I accidentally broke one of the dialogs while editing... might take some time to fix, even though it's just the New Image one that I doubt anyone will use... still, can't leave it broken.
Turbo Badass Rank: Janne (6 of 12 clears)
Conquered so far: Sinistron, Violent Soldier, Tatsujin, Super Raiden, Shape Shifter, Rayxanber II

NightWolve

What is your resource editor of preference here BTW ? Too bad nobody found a stash of old tools like this for PC Engine... Kinda neat for anybody that would get serious with the PC-FX. I honestly don't care much for this platform, but have at it if you do!

OldRover

I am using Borland Resource Workshop 4.5 to do the resource editing... it's the only one I could find that actually works with 16 bit programs... pretty much everything else is for win32.

I've completed all of the strings I can actually see... it is not completely translated, and there is some text in the EXE itself that will also need translation at some point (xvi32 can handle this), but it's done enough to be useful. Of course, me being me, I decided to demo it with fine art... aka painted boobs. :P

frozenutopia.com/pcfx/age_e.png

Configured as a 256 color 7up tilemap. One thing that's rather cool about this program is that you can clone a window and then zoom the clone and apply a grid to it... any work you do on either the original or the clone (or many clones, for that matter) is applied to every window of that image. That's actually really friggin cool. Too bad this thing is seriously suckage for actual editing though.

So I put together the edited binary and uploaded it with a simple readme file. I's nearly 1AM and I'm tired but wanted to get this out tonight. Have at it. :)

frozenutopia.com/pcfx/age_e.7z
Turbo Badass Rank: Janne (6 of 12 clears)
Conquered so far: Sinistron, Violent Soldier, Tatsujin, Super Raiden, Shape Shifter, Rayxanber II

elmer

Quote from: NightWolve on 03/14/2016, 12:23 AMToo bad nobody found a stash of old tools like this for PC Engine.
I take it that you're overlooking that the PC-FX contains 2 of the PC Engine's VDC chips, and so has an identical sprite and tile format for the sprites and those background layers.

So, the AGE editor applies directly to the PC Engine, it just also handles the PC-FX's extra formats, too.


Quote from: OldRover on 03/14/2016, 12:57 AMSo I put together the edited binary and uploaded it with a simple readme file. I's nearly 1AM and I'm tired but wanted to get this out tonight. Have at it. :)
Thanks! It's really nice having someone else interested in trying to open-up the PC-FX for development!

Gredler

Quote from: elmer on 03/14/2016, 11:55 AM
Quote from: NightWolve on 03/14/2016, 12:23 AMToo bad nobody found a stash of old tools like this for PC Engine.
I take it that you're overlooking that the PC-FX contains 2 of the PC Engine's VDC chips, and so has an identical sprite and tile format for the sprites and those background layers.
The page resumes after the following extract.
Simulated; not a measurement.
{"formula": "NbS2Cl2", "space_group": "C2/m", "property": "electronic permittivity and Born charges", "method": {"name": "HSE06 perturbation theory, with the ions held, on the structure from r²SCAN+rVV10", "program": "dft", "known_error": "In our tests of HSE06 on 19 crystals without moments, the electronic permittivity was typically 2% from the measured one, and at worst 35% too low."}, "notes": ["The indices and the reflectance, at normal incidence, hold well below the gap and above the vibrations, and the polarisability is by Clausius and Mossotti's relation. A single permittivity is a mean over directions, and the single index and the reflectance follow from the mean electronic permittivity. The principal indices are listed lowest first, and the birefringence is their spread.", "Tensors have x along a and y in the plane of a and b, and a Born tensor is that of the atom at its site's listed position, with a row for each direction of the field. An element's sites are numbered in the structure's order.", "The structure's stability wasn't tested in HSE06.", "The remaining notes are on the crystal's structure and ground state.", "The gap in r²SCAN+rVV10 is typically 20 to 30% too narrow, by our tests."], "structure": {"cell": {"a": 6.258, "b": 11.107, "c": 6.666, "beta": 110.84}, "sites": [["Nb", "4g", 0, 0.129, 0], ["S", "4i", 0.1513, 0, 0.326], ["S", "4i", 0.3448, 0, 0.1413], ["Cl", "8j", 0.2235, 0.2075, 0.769]], "relaxed_in": "r²SCAN+rVV10", "starting_structure": "a measured one from the Crystallography Open Database"}, "values": {"electronic_permittivity": 4.93, "refractive_index": 2.22, "principal_refractive_indices": [1.995, 2.246, 2.4], "birefringence": 0.406, "reflectance_below_the_gap": 0.144, "electronic_polarisability_Å3_per_formula_unit": 14.7, "electronic_permittivity_tensor": [[5.04, 0, 0.01], [0, 5.76, 0], [0.01, 0, 3.98]], "born_charges_e": [{"site": "Nb", "mean": 2.38, "tensor": [[2.97, 0, 0.04], [0, 2.83, 0], [0.04, 0, 1.33]]}, {"site": "S1", "mean": -0.1, "tensor": [[0.07, 0, -0.28], [0, -0.07, 0], [0.2, 0, -0.31]]}, {"site": "S2", "mean": -0.12, "tensor": [[-0.37, 0, -0.05], [0, -0.03, 0], [-0.52, 0, 0.04]]}, {"site": "Cl", "mean": -1.08, "tensor": [[-1.33, -0.83, 0.14], [-0.94, -1.37, -0.23], [0.14, -0.1, -0.53]]}]}, "ground_state": {"method": "r²SCAN+rVV10", "program": "dft", "energy_above_hull_meV_per_atom": 0, "magnetic_order": "none"}, "notes_on_the_results": {"notes": ["Light that passes straight through the layers has indices of 2.246 and 2.400, which differ by 0.155."]}, "run_times": {"this_property": ["HSE06 single point (10 atoms, 3×3×3 k-mesh): 10 s on 16 vCPUs (AMD EPYC).", "HSE06 DFPT permittivity and Born charges with their ground state (10 atoms, 3×3×3 k-mesh, further k-points of its own for the field's response): 51 s on 16 vCPUs (AMD EPYC).", "Together these used 16 vCPU-minutes."]}}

So, the AGE editor applies directly to the PC Engine, it just also handles the PC-FX's extra formats, too.


Quote from: OldRover on 03/14/2016, 12:57 AMSo I put together the edited binary and uploaded it with a simple readme file. I's nearly 1AM and I'm tired but wanted to get this out tonight. Have at it. :)
Thanks! It's really nice having someone else interested in trying to open-up the PC-FX for development!
Thanks for explaining this - I was completely unaware! If you guys want a artist guinea pig I'd be down to look into getting a machine setup to try this out.  :)

elmer

Quote from: Gredler on 03/14/2016, 01:10 PMThanks for explaining this - I was completely unaware! If you guys want a artist guinea pig I'd be down to look into getting a machine setup to try this out.  :)
Excellent, thanks!

Really, you can do everything in Mednafen for the most part, there's little need to buy a real PC-FX until you're actually "hooked".  :wink:

OldRover

Holy crap, I really was tired that night... I totally missed the "I's"... soooooooooo uncharacteristic of me to miss a typo so glaring.
Turbo Badass Rank: Janne (6 of 12 clears)
Conquered so far: Sinistron, Violent Soldier, Tatsujin, Super Raiden, Shape Shifter, Rayxanber II

OldRover

OK... from what I can tell... vsync should be "easy"... it looks like this is something on the 6261. Port 300h is the status port, and bit 15 indicates whether or not the screen is drawing. So, from this, I guess a "wait for vblank" routine would simply be a polling loop that buggers 300h until bit 15 is 0.
Turbo Badass Rank: Janne (6 of 12 clears)
Conquered so far: Sinistron, Violent Soldier, Tatsujin, Super Raiden, Shape Shifter, Rayxanber II

OldRover

So it appears liberis already does this, with the function eris_tetsu_is_displaying(). However, it seems rather useless. I check its value... if it's 1, I wait until it's 0, and if it's 0, I wait until it becomes 1 and then wait for it to become 0 again. Naturally, this doesn't work for shit, even though this is how this should actually work.
Turbo Badass Rank: Janne (6 of 12 clears)
Conquered so far: Sinistron, Violent Soldier, Tatsujin, Super Raiden, Shape Shifter, Rayxanber II

elmer

Quote from: OldRover on 03/16/2016, 11:57 PMSo it appears liberis already does this, with the function eris_tetsu_is_displaying(). However, it seems rather useless. I check its value... if it's 1, I wait until it's 0, and if it's 0, I wait until it becomes 1 and then wait for it to become 0 again. Naturally, this doesn't work for shit, even though this is how this should actually work.
It's working perfectly ... just as long as you understand that "disp" also goes to "0" during hblank as well as during vblank!  :wink:

If you want to do a wait loop like that, then you should probably be looking at the "raster count" instead.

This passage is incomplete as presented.